**Task objective:** The reply should consist of the entire listing, word for word.

── Input data ──

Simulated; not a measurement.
{"material": "Si₀.₂₅Ge₀.₇₅/Si₀.₅Ge₀.₅ on Si₀.₂₅Ge₀.₇₅(110)", "family": "junctions of silicon, germanium and tin", "design": {"substrate": "Si0.25Ge0.75", "face": "110", "first": "Si0.25Ge0.75", "second": "Si0.5Ge0.5"}, "junction": "Si₀.₂₅Ge₀.₇₅/Si₀.₅Ge₀.₅ on Si₀.₂₅Ge₀.₇₅(110)", "substrate": "Si0.25Ge0.75", "face": "110", "method": "VASP. Each layer is strained to the substrate's lattice and relaxed in r²SCAN+rVV10. Its band edges are HSE06's, plus the shift that spin–orbit coupling gives the valence edge in r²SCAN. A superlattice of the two, relaxed in r²SCAN, lines them up. An alloy's conduction edge is the centre of its lowest unfolded valley. Its valence edge comes from the centre of its cell's three top levels, split again by the standard three-band formula, with its parents' calculated splitting under this strain and the cell's own strength of spin–orbit coupling.", "check_against_measurements": {"summary": "Against 19 measured junctions on (001), the barrier for holes missed by 0.10 eV on average, which passed narrowly. Most were measured by only one laboratory each, 17 have pure silicon as one side, and only three differ in tin, by up to 10%. The four barriers for electrons all join silicon to alloys with at most 35% germanium, so those in germanium-rich or tin alloys are unchecked, as are junctions of germanium with its tin alloys, the (110) face and the gaps.", "properties": {"barrier for holes": {"bar": "met", "least_change_taken_as_resolved": "0.2 eV"}, "barrier for electrons": {"bar": "missed, with only four measured junctions against the six needed, though those were 0.05 eV off on average", "least_change_taken_as_resolved": "0.2 eV"}}}, "limits": "The atoms are at rest and the interfaces abrupt. Each layer is taken as coherent and uniform, whether or not it could be grown so. This method's gaps are mostly too small, by up to about 0.3 eV in cubic III–V compounds, 0.5 in cubic II–VI ones and 0.9 in ZnO, so it can close a narrow gap that is really open. Against the centre of the top levels in cells of 256 atoms, in r²SCAN without spin–orbit coupling, an alloy's valence edge was mostly within 0.04 eV, but up to 0.12 too low in alloys of very unlike anions, whose highest, partly localised level lay up to 0.18 above it. The small cell also mixes the valleys, so the conduction edge can lie 0.3 eV above the cell's lowest level, and is then uncertain by about 0.1.", "definition": "A barrier is the step in energy that a carrier meets in passing from the first layer into the second, as the mean of the superlattice's two interfaces. For electrons it is the second layer's conduction edge less the first's, and for holes the first layer's valence edge less the second's.", "barriers_eV": {"HSE06": {"electrons": -0.152, "holes": 0.124}, "HSE06 with spin–orbit coupling": {"electrons": -0.152, "holes": 0.171}}, "alignment_as_calculated": "of type II, with electrons in the second layer and holes in the first, whose edges lie 0.79 eV apart, though its smaller barrier is near enough to zero for the method's error to change the type", "first_layer": {"material": "Si0.25Ge0.75", "cell": "one special quasirandom structure of 32 atoms", "unstrained_a_by_Vegards_law_A": 5.596, "mean_strain_in_plane_percent": 0.0, "strain_along_growth_axis_percent": -0.17, "mean_tensile_stress_in_plane_GPa": 0.2, "mean_bond_lengths_A": {"Ge–Ge": 2.44, "Si–Ge": 2.403, "Si–Si": 2.367}, "band_gap_eV": {"HSE06": 1.021, "HSE06 with spin–orbit coupling": 0.943}, "HSE06_valleys_above_conduction_edge_eV": {"Δ": [0.02, 0.02, 0.0], "X": [0.15, 0.13, 0.08], "L": [0.09, 0.09, 0.1, 0.12], "Γ": [0.67]}, "splitting_of_top_two_valence_bands_from_its_parents_under_this_strain_eV": 0.0, "small_cells_own_highest_level_above_the_valence_edge_eV": 0.01, "structure_before_relaxing": {"cell_A": [[7.914, 0.0, 0.0], [0.0, 11.192, 0.0], [0.0, 0.0, 7.914]], "symbols": ["Ge", "Ge", "Ge", "Ge", "Ge", "Ge", "Ge", "Si", "Si", "Ge", "Ge", "Ge", "Ge", "Ge", "Ge", "Ge", "Ge", "Ge", "Ge", "Ge", "Ge", "Ge", "Si", "Ge", "Si", "Si", "Ge", "Ge", "Si", "Ge", "Si", "Si"], "positions_A": [[0.0, 0.0, 0.989], [0.0, 1.399, 2.968], [1.978, 2.798, 2.968], [1.978, 4.197, 0.989], [0.0, 0.0, 4.946], [0.0, 1.399, 6.925], [1.978, 2.798, 6.925], [1.978, 4.197, 4.946], [0.0, 5.596, 0.989], [0.0, 6.995, 2.968], [1.978, 8.394, 2.968], [1.978, 9.793, 0.989], [0.0, 5.596, 4.946], [0.0, 6.995, 6.925], [1.978, 8.394, 6.925], [1.978, 9.793, 4.946], [3.957, 0.0, 0.989], [3.957, 1.399, 2.968], [5.935, 2.798, 2.968], [5.935, 4.197, 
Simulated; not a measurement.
{"material": "C222₁ BaNb₂O₆(010) on F-43m LuNiSb(110)", "family": "junctions of semiconductors and insulators", "design": {"substrate": "LuNiSb", "film": "BaNb2O6", "fit": 1}, "method": "One abrupt interface between two stoichiometric slabs in vacuum, at 0 K, with the film strained to the substrate. Indices are on the axes of each space group's standard setting. Each crystal was relaxed beforehand in r²SCAN+rVV10 in VASP. The learned potential PET-MAD ranked its faces and endings, and with D3 chose the arrangement, and but for magnetic metals and some other magnets set the film's thinning and inner displacements and each slab's far face, which DFT holds as they are. r²SCAN+rVV10 in our DFT code (PAW, 480 eV, dipole correction) relaxed up to 6 Å on each side of the interface, and the same atoms of each slab alone, for up to three pairs of endings. The values are those of the pair with the highest work of separation less the cost of its two cuts, which is the potential's less what the bare slabs gain in DFT. Band edges are those of the unstrained bulk crystals in HSE06, plus any spin–orbit shift from r²SCAN in VASP, lined up by the atoms' potentials in each slab's middle, and followed to the interface along any field there.", "check_against_measurements": {"summary": "The valence offsets were compared with published measurements on 103 pairs, whatever face was measured, and the conduction offsets on 40, many of them derived from measured gaps. They were 0.91 and 0.93 eV off (root mean square). Half of the valence offsets were within 0.38 eV, but 19 missed by over 1 eV, and the worst by 3.9 eV. Sorted afterwards, those with a face that is said to be made neutral by a partly filled plane, or with a warning of a field, did no better than predicting no change, and those with a gap of over 6 eV were about 1.2 eV off. The work and the dipole are unchecked. About a fifth of the library was added after this comparison: most of its magnets, ordered alloys and semimetals, every crystal of over 24 atoms, and those with Pr, Nd or a noble gas.", "properties": {"valence offset": {"bar": "missed, with a mean error in a change of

───

**Output of the task:**
Simulated; not a measurement.
{"material": "Si₀.₂₅Ge₀.₇₅/Si₀.₅Ge₀.₅ on Si₀.₂₅Ge₀.₇₅(110)", "family": "junctions of silicon, germanium and tin", "design": {"substrate": "Si0.25Ge0.75", "face": "110", "first": "Si0.25Ge0.75", "second": "Si0.5Ge0.5"}, "junction": "Si₀.₂₅Ge₀.₇₅/Si₀.₅Ge₀.₅ on Si₀.₂₅Ge₀.₇₅(110)", "substrate": "Si0.25Ge0.75", "face": "110", "method": "VASP. Each layer is strained to the substrate's lattice and relaxed in r²SCAN+rVV10. Its band edges are HSE06's, plus the shift that spin–orbit coupling gives the valence edge in r²SCAN. A superlattice of the two, relaxed in r²SCAN, lines them up. An alloy's conduction edge is the centre of its lowest unfolded valley. Its valence edge comes from the centre of its cell's three top levels, split again by the standard three-band formula, with its parents' calculated splitting under this strain and the cell's own strength of spin–orbit coupling.", "check_against_measurements": {"summary": "Against 19 measured junctions on (001), the barrier for holes missed by 0.10 eV on average, which passed narrowly. Most were measured by only one laboratory each, 17 have pure silicon as one side, and only three differ in tin, by up to 10%. The four barriers for electrons all join silicon to alloys with at most 35% germanium, so those in germanium-rich or tin alloys are unchecked, as are junctions of germanium with its tin alloys, the (110) face and the gaps.", "properties": {"barrier for holes": {"bar": "met", "least_change_taken_as_resolved": "0.2 eV"}, "barrier for electrons": {"bar": "missed, with only four measured junctions against the six needed, though those were 0.05 eV off on average", "least_change_taken_as_resolved": "0.2 eV"}}}, "limits": "The atoms are at rest and the interfaces abrupt. Each layer is taken as coherent and uniform, whether or not it could be grown so. This method's gaps are mostly too small, by up to about 0.3 eV in cubic III–V compounds, 0.5 in cubic II–VI ones and 0.9 in ZnO, so it can close a narrow gap that is really open. Against the centre of the top levels in cells of 256 atoms, in r²SCAN without spin–orbit coupling, an alloy's valence edge was mostly within 0.04 eV, but up to 0.12 too low in alloys of very unlike anions, whose highest, partly localised level lay up to 0.18 above it. The small cell also mixes the valleys, so the conduction edge can lie 0.3 eV above the cell's lowest level, and is then uncertain by about 0.1.", "definition": "A barrier is the step in energy that a carrier meets in passing from the first layer into the second, as the mean of the superlattice's two interfaces. For electrons it is the second layer's conduction edge less the first's, and for holes the first layer's valence edge less the second's.", "barriers_eV": {"HSE06": {"electrons": -0.152, "holes": 0.124}, "HSE06 with spin–orbit coupling": {"electrons": -0.152, "holes": 0.171}}, "alignment_as_calculated": "of type II, with electrons in the second layer and holes in the first, whose edges lie 0.79 eV apart, though its smaller barrier is near enough to zero for the method's error to change the type", "first_layer": {"material": "Si0.25Ge0.75", "cell": "one special quasirandom structure of 32 atoms", "unstrained_a_by_Vegards_law_A": 5.596, "mean_strain_in_plane_percent": 0.0, "strain_along_growth_axis_percent": -0.17, "mean_tensile_stress_in_plane_GPa": 0.2, "mean_bond_lengths_A": {"Ge–Ge": 2.44, "Si–Ge": 2.403, "Si–Si": 2.367}, "band_gap_eV": {"HSE06": 1.021, "HSE06 with spin–orbit coupling": 0.943}, "HSE06_valleys_above_conduction_edge_eV": {"Δ": [0.02, 0.02, 0.0], "X": [0.15, 0.13, 0.08], "L": [0.09, 0.09, 0.1, 0.12], "Γ": [0.67]}, "splitting_of_top_two_valence_bands_from_its_parents_under_this_strain_eV": 0.0, "small_cells_own_highest_level_above_the_valence_edge_eV": 0.01, "structure_before_relaxing": {"cell_A": [[7.914, 0.0, 0.0], [0.0, 11.192, 0.0], [0.0, 0.0, 7.914]], "symbols": ["Ge", "Ge", "Ge", "Ge", "Ge", "Ge", "Ge", "Si", "Si", "Ge", "Ge", "Ge", "Ge", "Ge", "Ge", "Ge", "Ge", "Ge", "Ge", "Ge", "Ge", "Ge", "Si", "Ge", "Si", "Si", "Ge", "Ge", "Si", "Ge", "Si", "Si"], "positions_A": [[0.0, 0.0, 0.989], [0.0, 1.399, 2.968], [1.978, 2.798, 2.968], [1.978, 4.197, 0.989], [0.0, 0.0, 4.946], [0.0, 1.399, 6.925], [1.978, 2.798, 6.925], [1.978, 4.197, 4.946], [0.0, 5.596, 0.989], [0.0, 6.995, 2.968], [1.978, 8.394, 2.968], [1.978, 9.793, 0.989], [0.0, 5.596, 4.946], [0.0, 6.995, 6.925], [1.978, 8.394, 6.925], [1.978, 9.793, 4.946], [3.957, 0.0, 0.989], [3.957, 1.399, 2.968], [5.935, 2.798, 2.968], [5.935, 4.197, 
Simulated; not a measurement.
{"material": "C222₁ BaNb₂O₆(010) on F-43m LuNiSb(110)", "family": "junctions of semiconductors and insulators", "design": {"substrate": "LuNiSb", "film": "BaNb2O6", "fit": 1}, "method": "One abrupt interface between two stoichiometric slabs in vacuum, at 0 K, with the film strained to the substrate. Indices are on the axes of each space group's standard setting. Each crystal was relaxed beforehand in r²SCAN+rVV10 in VASP. The learned potential PET-MAD ranked its faces and endings, and with D3 chose the arrangement, and but for magnetic metals and some other magnets set the film's thinning and inner displacements and each slab's far face, which DFT holds as they are. r²SCAN+rVV10 in our DFT code (PAW, 480 eV, dipole correction) relaxed up to 6 Å on each side of the interface, and the same atoms of each slab alone, for up to three pairs of endings. The values are those of the pair with the highest work of separation less the cost of its two cuts, which is the potential's less what the bare slabs gain in DFT. Band edges are those of the unstrained bulk crystals in HSE06, plus any spin–orbit shift from r²SCAN in VASP, lined up by the atoms' potentials in each slab's middle, and followed to the interface along any field there.", "check_against_measurements": {"summary": "The valence offsets were compared with published measurements on 103 pairs, whatever face was measured, and the conduction offsets on 40, many of them derived from measured gaps. They were 0.91 and 0.93 eV off (root mean square). Half of the valence offsets were within 0.38 eV, but 19 missed by over 1 eV, and the worst by 3.9 eV. Sorted afterwards, those with a face that is said to be made neutral by a partly filled plane, or with a warning of a field, did no better than predicting no change, and those with a gap of over 6 eV were about 1.2 eV off. The work and the dipole are unchecked. About a fifth of the library was added after this comparison: most of its magnets, ordered alloys and semimetals, every crystal of over 24 atoms, and those with Pr, Nd or a noble gas.", "properties": {"valence offset": {"bar": "missed, with a mean error in a change of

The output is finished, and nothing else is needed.